The last public record of Daniels alive was at 2 p.m. Nov. 21, 2014. He was in a Rockville courtroom and in trouble.
The day after Valentine’s Day 2013, a woman with a developmental disability told Prince George’s County Police that Daniels sodomized her in his delivery van. He brought packages to her home, she said, and convinced her to go on a “date.”
They drove around, drinking and talking. Just before 11 p.m., the woman began to worry and had a panic attack.
Daniels pulled onto Game Preserve Road in Gaithersburg. She told police she thought he was going to reassure her. Instead, the woman said, he attacked her.
Detective Patrick McNerney, a senior Montgomery County homicide and sex crimes investigator, arrested Daniels on March 18 in Waldorf. Daniels waived his right to an attorney and talked with police.
He spent weeks in jail, held without bail. In April, Assistant Public Defender Alan Drew replaced his private lawyer. He applied for bail, writing that Daniels was married and owned a home in Waldorf.
He worked as a driver for a large delivery company and had no criminal record, except a misdemeanor sex assault charge in D.C. It was dropped.
The prosecutor wanted him kept in jail, saying the D.C. charge was assault with intent to rape. She called it a warning sign that Daniels used his job to pick victims.
A judge set bail at $100,000. Daniels’ wife put down a 10% deposit, and Smith’s Sureshot Bail Bonds posted a guarantee.
Daniels went through three lawyers, including one who defended him in D.C. The defense went after the victim, bringing in her school records and sexual history. Three judges oversaw the case.
Trial was set for February 2014, a year after the attack. Then the lawyers told the judge Daniels would plead guilty to second-degree assault and a fourth-degree sex offense.
The prosecutor agreed not to oppose a sentence without jail time or the possibility that Daniels could clear his record. The judge set sentencing for April.

Daniels, meanwhile, appeared to be coming apart.
Three years earlier, his mother lost the Prince George’s home where he grew up to foreclosure.

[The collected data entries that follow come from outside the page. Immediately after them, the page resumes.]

Computed values

## LiGaSnSe4 (space group I-4, tetragonal)
r2SCAN+rVV10 shifted to the HSE06 gap results
index of refraction at 589 nm for light polarized perpendicular to the c-axis: 2.72
index of refraction for c-polarized light (589 nm): 2.78

## LiSrTa2O6F (space group Imma)
r2SCAN shifted to the HSE06 gap results
refractive index na at 589 nm: 1.97
refractive index for 589 nm light polarised parallel to the b-axis: 2.03
index of refraction for c-polarized light (589 nm): 2.00

## YAcO2S (space group P4mm)
r2SCAN shifted to the HSE06 gap results
index of refraction at 589 nm for light polarized perpendicular to the c-axis: 2.10
index of refraction for c-polarized light (589 nm): 2.09

## Rb2V4O9 (space group P4_2/m, tetragonal)
r2SCAN+U shifted to the HSE06 gap results
index of refraction at 589 nm for light polarized perpendicular to the c-axis: 1.84
index of refraction for c-polarized light (589 nm): 1.99

## C14H17N3O2 (space group P-1)
r2SCAN+rVV10 shifted to the HSE06 gap results
principal refractive index at 589 nm (29° from b): 1.52
refractive index at 589 nm at 35° to the c axis: 1.82
index of refraction at 57° to the a-axis for a wavelength of 589 nm: 2.02

## CsCuThSe3 (space group Cmcm, orthorhombic)
r2SCAN+rVV10 shifted to the HSE06 gap results
refractive index na at 589 nm: 2.63
refractive index for 589 nm light polarised parallel to the b-axis: 2.38
index of refraction for c-polarized light (589 nm): 2.66

## TlSn2Br5 (space group I4/mcm, tetragonal)
r2SCAN+rVV10 shifted to the HSE06 gap results
index of refraction at 589 nm for light polarized perpendicular to the c-axis: 2.60
index of refraction for c-polarized light (589 nm): 2.47

## AuScSnS3 (space group Cmcm)
r2SCAN shifted to the HSE06 gap results
refractive index na at 589 nm: 4.39
refractive index for 589 nm light polarised parallel to the b-axis: 5.39
index of refraction for c-polarized light (589 nm): 3.89

## Y2MgVO6 (space group P21/c)
r2SCAN+U shifted to the HSE06 gap results
index of refraction at 8° to the a-axis for a wavelength of 589 nm: 2.08
refractive index for 589 nm light polarised parallel to the b-axis: 2.09
index of refraction at 589 nm almost perpendicular to the ab-plane: 2.15

## K2Li2ZrSe4 (space group C2/m, monoclinic)
r2SCAN shifted to the HSE06 gap results
refractive index for 589 nm light polarised parallel to the b-axis: 2.70
refractive index at 589 nm at 7° to the c axis: 2.65
principal refractive index at 589 nm (axis close to the bc-plane normal): 2.74

## Bi2BrF5 (space group Immm, orthorhombic)
r2SCAN shifted to the HSE06 gap + SOC results
refractive index na at 589 nm: 2.21
refractive index for 589 nm light polarised parallel to the b-axis: 1.94
index of refraction for c-polarized light (589 nm): 2.38

## lanthanum vanadate (LaVO4) (space group I4_1/a, tetragonal)
r2SCAN shifted to the HSE06 gap results
index of refraction at 589 nm for light polarized perpendicular to the c-axis: 2.20
index of refraction for c-polarized light (589 nm): 2.13

## K3Au3As2 (space group R-3m, rhombohedral)
r2SCAN+rVV10 shifted to the HSE06 gap results
index of refraction at 589 nm for light polarized perpendicular to the c-axis: 4.34
index of refraction for c-polarized light (589 nm): 3.36

## AgIBr2 (space group C2/m, monoclinic)
r2SCAN+rVV10 shifted to the HSE06 gap results
refractive index for 589 nm light polarised parallel to the b-axis: 2.05
index of refraction at 28° to the a-axis for a wavelength of 589 nm: 2.13
refractive index at 589 nm at 29° to the c axis: 4.63

## MnH10As4O16 (space group P-1)
r2SCAN+U+rVV10 shifted to the HSE06 gap results
refractive index at 589 nm at 43° to the c axis: 1.62
principal refractive index at 589 nm (30° from b): 1.66
index of refraction at 33° to the a-axis for a wavelength of 589 nm: 1.69

## CaNd2S2F4 (space group I4/mmm, tetragonal)
r2SCAN shifted to the HSE06 gap results
index of refraction at 589 nm for light polarized perpendicular to the c-axis: 2.24
index of refraction for c-polarized light (589 nm): 2.06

By the time of his final court appearance, Daniels was living with her in the same Temple Hills neighborhood. His wife was still at their Waldorf home.

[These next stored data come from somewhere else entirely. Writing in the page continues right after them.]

Simulation summary

Within PET-OMat-S (machine-learned potential), Zr$_{4}$RuAlC$_{2}$ (space group P-6m2) is found to have an elastic constant C44 of 50.24 GPa, a Poisson's ratio (Hill average) of 0.294, a longitudinal speed of sound in a polycrystal of 5.854 km/s, a transverse speed of sound in a polycrystal of 3.164 km/s and an elastic Debye temperature of 412.4 K.
Within r2SCAN meta-GGA, PtAu5 (space group Cmmm) is found to have a density of 19.08 g/cm³, a mean distance to the nearest neighbour of 2.852 Å, a lattice constant a of 4.172 Å, a lattice constant b of 12.05 Å, a lattice constant c of 4.085 Å and a mean distance from the Pt site to its 12 nearest neighbours of 2.885 Å.
Within HSE06 hybrid DFT, AgGaGeO4 (space group I-4) is found to have a theoretical band gap of 2.92 eV.
Sc$_{3}$CuO$_{6}$ (space group P-1) was studied in r2SCAN meta-GGA, where its shear modulus (Hill average) equals 85.40 GPa, its Young's modulus (Hill average) equals 222.0 GPa, its Poisson's ratio (Hill average) equals 0.300, its longitudinal speed of sound in a polycrystal equals 8.126 km/s and its transverse speed of sound in a polycrystal equals 4.344 km/s.
Within GGA-PBEsol, LiAgCl$_{2}$ (space group P-4m2) is found to have an elastic constant C13 of 28.25 GPa, an elastic constant C33 of 32.11 GPa, an elastic constant C44 of 7.86 GPa, a Poisson's ratio (Hill average) of 0.423, a longitudinal speed of sound in a polycrystal of 3.260 km/s and a transverse speed of sound in a polycrystal of 1.191 km/s.
ZnAu$_{3}$ (space group Pm-3m) was studied in rMS-RPBEl, where its density of states within about 0.2 eV of the Fermi level equals 0.324 states/eV per atom and its mean Fermi velocity equals 10.25 10⁵ m/s.
Within r2SCAN meta-GGA, rock-salt PbTe (space group Fm-3m) (+2.4% uniaxial strain along [111]) is found to have an energy relative to the unstrained cell of 2.592 meV/atom and a uniaxial stress, positive in tension of 1.011 GPa.
Within r2SCAN+D3(BJ)-ATM, Fr2AgGaF6 (space group Fm-3m) (remark: without LO-TO splitting) is found to have a highest zone-center phonon of 504 cm⁻¹.
ordered Ga$_{0.4}$Al$_{0.6}$P$_{0.6}$As$_{0.4}$ (space group Imm2) was studied in DFT-LDA (remark: doubtful), where its electron effective mass equals 0.36 electron masses.
CaPdTe (space group F-43m) was studied in PET-OMat-S (machine-learned potential), where its formation energy equals -1.07 eV per atom.
Within PET-MAD-S 1.6 (machine-learned potential), B3 MgS is found to have a bulk modulus of 58 GPa. Experimentally, MgS (Fm-3m) has a bulk modulus of 78.9 GPa.
CaPtPb$_{2}$O$_{6}$ (space group Cmmm) (uniaxially strained by +1.5% along [100]) was studied in r2SCAN meta-GGA, where its lowest optical phonon at the zone centre (negative if imaginary) equals 71.87 cm⁻¹.
MgTaPt$_{6}$ (space group Cmmm) was studied in DFT-LDA, where its theoretical band gap equals 0.00 eV.
LaPtIn3 (space group I4mm) was studied in HSE06 hybrid DFT (remark: without LO-TO splitting), where its highest zone-center phonon equals 192 cm⁻¹.
Ni$_{2}$Ag$_{3}$ (space group R-3m) was studied in HSE06 hybrid DFT (remark: doubtful), where its largest spin moment on one atom equals 1.177 μB.
Within MACE-MPA-0 (machine-learned potential), La$_{5}$LuBi$_{2}$O$_{6}$ (space group Cm) is found to have a bulk modulus of 60 GPa.
Within r2SCAN+D3(BJ)-ATM+SOC, LuAlCl$_{6}$ (space group C2) is found to have a volume of 25.5 Å³ per atom.
CsK$_{2}$As (space group Fm-3m) was studied in DD-RSH-CAM, where its theoretical band gap equals 1.62 eV.
Within r2SCAN meta-GGA, Li$_{2}$SrTe$_{2}$ (space group P-3m1) is found to have a formation energy of -1.54 eV per atom.
Within r2SCAN meta-GGA, Tl$_{2}$TiBr$_{6}$ (space group C2/m) (remark: without LO-TO splitting) is found to have a highest zone-center phonon of 250 cm⁻¹.
Within HSE06 hybrid DFT, ordered W$_{2}$CSi$_{0.5}$Ge$_{0.5}$ (space group P-6m2) (with the lattice vectors of Ta$_{4}$C$_{2}$SiGe) is found to have a density of states within about 0.2 eV of the Fermi level of 0.424 states/eV per atom.
SiSn (space group Cm) was studied in r2SCAN meta-GGA, where its lowest optical phonon at the zone centre (negative if imaginary) equals 51.47 cm⁻¹.
Ca3MgPNI2 (space group Pm) was studied in r2SCAN meta-GGA, where its mean distance from the N site to its 6 nearest neighbours equals 2.500 Å.
TaV3CN (space group Cm) was studied in GGA-PBEsol (remark: doubtful: the cells may differ in a second way, such as a distortion that only some of them made, so their differences needn't come from the stated change), where its density of states within about 0.2 eV of the Fermi level equals 0.532 states/eV per atom, its Drude plasma energy (mean over directions) equals 3.824 eV and its resistivity times mean free path, ρλ (mean over directions) equals 12.44 10⁻¹⁶ Ω m².
Within r2SCAN meta-GGA, Co$_{2}$Al$_{2}$GaSi (space group Imma) is found to have a density of states within about 0.4 eV of the Fermi level of 0.416 states/eV per atom, a spin polarisation near the Fermi level of 17.84 % and a largest spin moment on one atom of 0.159 μB.
rock-salt ScP was studied in r2SCAN meta-GGA, where its Poisson's ratio (Hill average) equals 0.220, its longitudinal speed of sound in a polycrystal equals 7.663 km/s, its transverse speed of sound in a polycrystal equals 4.591 km/s and its elastic Debye temperature equals 568.1 K.
Within HSE06 hybrid DFT, ordered In$_{0.2}$Ga$_{0.8}$P$_{0.6}$As$_{0.4}$ (space group R3m) (uniaxially strained by +0.5% along [11-20]) is found to have a lattice constant a of 3.987 Å, a lattice constant c of 48.89 Å, a density of 4.697 g/cm³, a mean distance to the nearest neighbour of 2.401 Å, a shortest distance from In to its first shell of neighbours of 2.494 Å and a longest distance from In to its first shell of neighbours of 2.632 Å.
scrutinyite-type SnO$_{2}$ (under +1.8% shear between [010] and [100]) was studied in TASK, where its theoretical band gap equals 2.99 eV. In experiments on SnO2 (Pbcn), the band gap is 3.74 eV (film, optical transmission).
Within r2SCAN meta-GGA, Ga2Al (space group C2/m) is found to have a density of states within about 0.2 eV of the Fermi level of 0.320 states/eV per atom, a mean Fermi velocity of 13.32 10⁵ m/s, a Drude plasma energy (mean over directions) of 10.65 eV and a resistivity times mean free path, ρλ (mean over directions) of 6.945 10⁻¹⁶ Ω m².
Within r2SCAN meta-GGA, ordered Zn$_{0.25}$Hg$_{0.75}$S (space group R3m) is found to have a volume of 24.3 Å³ per atom.
Within PET-OMat-S (machine-learned potential), BaCu$_{2}$Al (space group P6$_{3}$/mmc) is found to have an elastic constant C44 of 8.63 GPa, a Poisson's ratio (Hill average) of 0.314, a longitudinal speed of sound in a polycrystal of 3.724 km/s, a transverse speed of sound in a polycrystal of 1.938 km/s and an elastic Debye temperature of 226.6 K.
Within DFT-LDA, ordered In$_{0.5}$Al$_{0.5}$S$_{0.5}$Te$_{0.5}$ (space group Pm) (biaxial ε$_{∥}$ = +0.5%, (001) plane) is found to have a theoretical band gap of 0.75 eV.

He was no longer delivering packages, losing $55,000 in annual income. Instead, he was driving a cab.
And sentencing kept getting postponed, first to July, then August and then October. Daniels asked for the delays, and so did prosecutors. The judge had a scheduling conflict.
On Nov. 21, Daniels appeared in court one last time, according to the case file, to ask for one more delay. Sentencing was set again for Dec. 14, 2014.
When Daniels didn’t show, the judge ordered him arrested.
Waldorf Silver Cab was already looking for him.
Daniels was driving for the company. On Oct. 20, he checked out a 2002 Honda Odyssey and never came back.
A manager called him for weeks but didn’t report the taxi as missing to the Charles County Sheriff’s Office until Dec. 8.
“Daniels failed to return the cab at the end of his shift at 1900 hours,” Deputy Paul Gilbert wrote in his report.
No one saw the cab again.
Until July 25. Baltimore Police divers training off Pier 4, next to the National Aquarium, found the minivan 22 feet down and hoisted it out.
Eleven years is a long time.
People skip out on charges all the time, leaving outstanding warrants in their wake. Why would anyone remember Daniels?

Those involved have taken new jobs, retired or died. Daniels’ wife changed her name. The cab company didn’t want to talk.
Smith forfeited the bond. There’s a $100,000 canceled check stapled to the case file. Her company closed, but she opened another before retiring.
Daniels wasn’t looking at prison, but registering as a sex offender was inevitable. Losing his job and the shift to a public defender hint at money problems.
Appearing in court that November day, perhaps driving to Rockville in a stolen cab, is hard to explain.
Did Daniels drive to Baltimore to take his own life? Or did someone else put him in the water?
Only one thing is clear.
The Chesapeake Bay, even in downtown Baltimore, gives up its secrets reluctantly.